Expect strong pent-up demand in FY23F
- Revise down FY22/23F VONB by 11%/9% to reflect 1) impact from China’s 2Q lockdown measures and 2) as HK/China border reopening more likely in FY23F
- Strong pent-up demand expected from HK market once HK-China border reopens
- Concerns overdone on recent sharp US interest rate hike and MTM impact to bond portfolio, given low EV sensitivity to interest rates
- Revise down FY22/23F earnings by 6%/2% to reflect slower investment income growth. Roll over valuation base to FY23F and lower TP to HK$124 on lower multiple

Investment Thesis
Well positioned for next expansion.
Targeting 10 new provinces/municipalities upon existing establishment by FY30F, there will be an addressable market 5x larger than the current footprint and offers a grand secular opportunity. The recent investment in China Post Life (non-listed) also helps to capture growth from the mass market segment.
VONB to expand fivefold by FY31F.
The additional value of new business (VONB) contribution from the China expansion, under a 10-year view, is estimated to result in a 5x and 27% increase in VONB and embedded value (EV), respectively. The value of China Post Life’s investment is equivalent to US$3.9bn.
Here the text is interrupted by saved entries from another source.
Values estimated by a neural network for materials that may not exist.

Q: What does ML-r2SCAN+rVV10 with HSE06 band edges give for barium oxide (100) on a monoclinic HZO(001) [ferroelectric hafnia (100)] substrate?
A: The hole barrier from BaO into HfZrO4 is 1.57 eV.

# A fitted model's guesses for materials that may not exist

Calculations on Be3CdTe4 (P-43m) with ML-DFT-r2SCAN yield a high-frequency dielectric constant ε_∞ (r2SCAN) of 7.1.
With ML-DFT-r2SCAN, we obtain for Zr10Al2NiS17 (Cm) a plasma energy of 1.3 eV.
With ML-DFT-r2SCAN, we obtain for melt-quenched amorphous Ba15Se47Al38 (remark: a learned potential made the glass) a zero-frequency dielectric constant of 12.
With ML-r2SCAN+U on a learned potential's paths, we obtain for interstitial Ag (Ag_i) diffusion in Ta2CoNiAg2O8 (C2) (ion charge: 1, path: the easiest) a migration energy ΔE_m of 0.2 eV.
Surrogate-model predictions for real and hypothetical materials (not first-principles results).

ML-DFT (r2SCAN) run on Sc2Cu2S5 in C2/m finished: bulk modulus K = 70 GPa
ML-DFT (r2SCAN) run on Mn2NiAu2O7 in I4/mmm finished: elastic shear modulus = 56 GPa
ML-DFT (PBEsol) run on Ba2GaTaO6 in P-3m1 finished: bulk modulus K = 146 GPa
ML-DFT (r2SCAN) run on Ba2RhAu in Amm2 finished: ρ(300 K) = 52 uOhm cm
ML-hybrid DFT (HSE06) run on NiSn3Ge8S12 in P1 finished: predicted Eg = 1.23 eV
ML-r²SCAN+rVV10 run on Rb7Tl7Cd7IrPtBr35 in R-3 finished: bulk modulus K = 21.3 GPa
ML-DFT (r2SCAN) run on Cd3Zn5In2O11 in P-1 finished: elastic shear modulus = 36.6 GPa
ML-r²SCAN+rVV10 run on amorphous Si48P23Ti22B7 oxide (remark: a learned potential made the glass) finished: Young's modulus = 60 GPa
ML-r²SCAN+U run on HfTi2O5 in Cmc21, at a temperature of 300 K finished: isotopically pure lattice thermal conductivity = 8.5 W/m·K
ML-DFT (r2SCAN) run on ordered Al2.5In1.5B3CO13 in R-3 finished: average LTC at 300 K excluding isotope scattering, from r2SCAN Boltzmann transport calculations = 9.7 W/m·K
ML-r²SCAN+rVV10 run on Fr4NbNi2PS8 in Fddd finished: elastic shear modulus = 8.1 GPa
ML-r²SCAN with HSE06 band edges run on ordered In0.25Al0.75P in P-43m, Mg_Al, at the defect's most favorable μ limit (remark: further charges may be stable) finished: defect formation energy at mid-gap = 0.49 eV
ML-r²SCAN with hybrid band edges run on 4H-SiC covered by a-Sr2Lu2O5 (remark: a learned potential made the glass; this method failed a lab check) finished: electron tunneling barrier = -0.32 eV
ML-DFT (r2SCAN) run on BeTe(110) with an ErGa3 overlayer finished: interfacial energy = 0.07 J/m^2
an ML model of a learned potential run on glassy La–Si–Al–O (17.1 at.% La, 13.8 at.% Si, 6.3 at.% Al and 62.8 at.% O) finished: ρ = 4.49 g/cc
ML-DFT (r2SCAN) run on LiPd2Ag2 in Pmmm finished: plasma energy = 5.80 eV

Crystal; Space group; System; Theory; Remark; Result
PbBi4S7; P-3m1; -; ML-r2SCAN+rVV10; without LO-TO splitting; maximum zone-center phonon frequency (no LO-TO splitting) 270 cm^-1
(011̄)-oriented Tb₂Ge₂O₇ surface; P1̄, #2; from the bulk band edges; ML-HSE06; 4f levels left out; ionisation energy 8.23 eV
Compound	Symmetry	Case	Theory	Remark	Result
La(111) on V2C(110) (ζ-Fe2N structure)	-	-	ML-r²SCAN+rVV10	this method failed a lab check	work of separation 3.04 J/m²
CuMgAlS3 (copper magnesium aluminum sulfide)	Cm, no. 8	neutral S vacancy (VS), S-rich limit	ML-HSE06 hybrid DFT	-	formation energy 3.48 eV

Learned estimates of DFT results for materials that may not exist.

With ML-r²SCAN+rVV10, we obtain for Ba5Ta4O15(0001) with a PbClF(001) overlayer (remark: this method failed a lab check) a work of separation of 0.32 J/m². Calculations on InNbO4(110) with a KCl(100) overlayer with ML-r²SCAN+rVV10 (remark: this method failed a lab check) yield a work of separation of 0.44 J/m².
Q: What does ML-r2SCAN+rVV10 give for La(111) on top of NiSi2(110) (remark: this method failed a lab check)?
A: The work of separation is 3.05 J/m².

A fitted model's guesses for materials that may not exist (not calculations)

compound & space group & method & result \\
\hline
Te$_{6}$GaAl & P4/mmm & ML-DFT (r2SCAN) & minimum plasma energy ħω_p 1.97 eV \\
IrSn$_{6}$P$_{2}$ & P$\bar{6}$2m & ML-r²SCAN+rVV10 & average interband dielectric loss factor ε″ over the 800–2500 nm band 45.5 \\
Predictions of a model fitted to DFT for real and hypothetical materials (not simulated directly).

formula & space group & system & theory & remark & result \\
\hline
ordered Mg$_{0.375}$Cd$_{0.625}$Sb(10-1) surface & P1, no. 1 & - & ML-r2SCAN & - & ionization potential 4.59 eV \\
Ba1 Ga2 Se6 Si1 & P-1, no. 2 & - & ML-r2SCAN and r2SCAN+rVV10 & - & electronic permittivity 6.01 \\
Ba2 Ni1 O6 Se1 & C2/m, no. 12 & - & ML-r2SCAN+U & without LO-TO splitting & highest zone-center phonon frequency 727 cm⁻¹ \\
Mn1 Si2 W4(130) surface & Cmcm, no. 63 & - & ML-r2SCAN & - & surface energy 2.27 J/m² \\
P-3m1 TiS2(0001) on I4/mmm Tb2O2Te(103) & - & - & ML-r2SCAN+rVV10 with HSE06 band edges & 4f levels left out & valence offset (film less substrate) -0.17 eV \\
Mo1 O5 Ta1 & C222, no. 21 & at 300 K & ML-r2SCAN+U+rVV10 & - & isotopically pure lattice thermal conductivity 8.8 W/(m K) \\
LiHf4Zn2Ge17 & Cmmm & - & ML-r2SCAN & - & bulk modulus 94 GPa \\
Ba5SrO6 & C2/m & O migration by the vacancy mechanism, charge: -2, path: the easiest & ML-HSE06 on a learned potential's paths & - & migration barrier 0.80 eV \\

Q: What does ML-HSE06 + spin-orbit coupling give for the interface of MgxZn1−xO (x = 0.25) with HgSe (substrate: In0.3125Al0.6875N(10−10)) (remark: this method failed a lab check)?
A: The band offset VBM(first layer) − VBM(second layer) is -1.0 eV.

Q: What does ML-DFT-r2SCAN give for GdLu7Mo12O48 in P1 (remark: without LO-TO splitting)?
A: The highest phonon wavenumber at q = 0 (without LO–TO splitting) is 998 cm-1.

# Surrogate-model predictions (not first-principles results)

Task: estimate the ML-r2SCAN shifted to the HSE06 gap result for AsMgIn2O6 (R3).
Answer: estimated onset above band gap 0.423 eV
Learned estimates of DFT results for possibly hypothetical materials.

1. amorphous Nb0.9B0.1O2.4 on GaN: ML-r2SCAN with hybrid band edges (remark: a learned potential made the glass; this method failed a lab check) conduction band offset (CBO, Nb$_{0.9}$B$_{0.1}$O$_{2.4}$ relative to GaN) 0.8 eV
2. InAs/Zn0.625Cd0.375S0.0625Se0.625Te0.3125 on GaSb(001): ML-HSE06 + spin-orbit coupling (remark: this method failed a lab check) conduction band offset E$_{c}$(Zn$_{0.625}$Cd$_{0.375}$S$_{0.0625}$Se$_{0.625}$Te$_{0.3125}$) − E$_{c}$(InAs) 0.7 eV
3. Nb2Pd2BiAs (Cm): ML-DFT-r2SCAN E$_{f}$ -0.3 eV atom⁻¹
4. WMn$_{2}$C$_{4}$ (Immm), neutral V$_{\mathrm{W}}$, in the tungsten-rich limit: ML-DFT-r2SCAN E$_{f}$ 3.4 eV
5. ZnBe$_{3}$Te$_{4}$ (P$\bar{4}$3m), Li$_{\mathrm{Zn}}$: ML-DFT-HSE06 (remark: further charges may be stable) (0/1-) level relative to the valence band maximum 0.1 eV
6. NaBa$_{2}$WO$_{4}$N (P4mm): ML-DFT-r2SCAN (remark: without LO-TO splitting) top zone-centre optical mode 926 1/cm
7. ordered Mg$_{0.5}$Zn$_{0.5}$Se (R3m), (11$\bar{2}$0) surface plane, from the bulk band edges: ML-r2SCAN+rVV10 IP 6.1 eV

Embrace the next US interest rate upcycle.
The mounting US rate hikes and tapering expectations have led the US 10-year bond yield to reach nearly 3% in July 2022. DBS Econ team is forecasting the US 10-year bond yield to reach 3.5% by end-FY22. The upward shift in the US bond yield is considered a positive for AIA.
Valuation:
Our TP is based on a two-stage EV growth model, with a) the first stage to factor in existing organic growth and b) the second stage to include the present value (PV) of the additional VONB from the China expansion by FY32F, and terminal value. This is pegged to a 1.8x FY23F P/EV multiple (2.1x FY22F P/EV previously). We also included a US$3.9bn valuation from the China Post Life investment.
Where we differ:
We believe the street has yet to factor in the additional value from the China Post Life investment, where we estimate the investment will bring in an additional HK$5/share to AIA.
Key Risks to Our View:
Slower VONB growth, sharp deterioration of investment performance, slower economic growth in China, and any interest rate downcycle.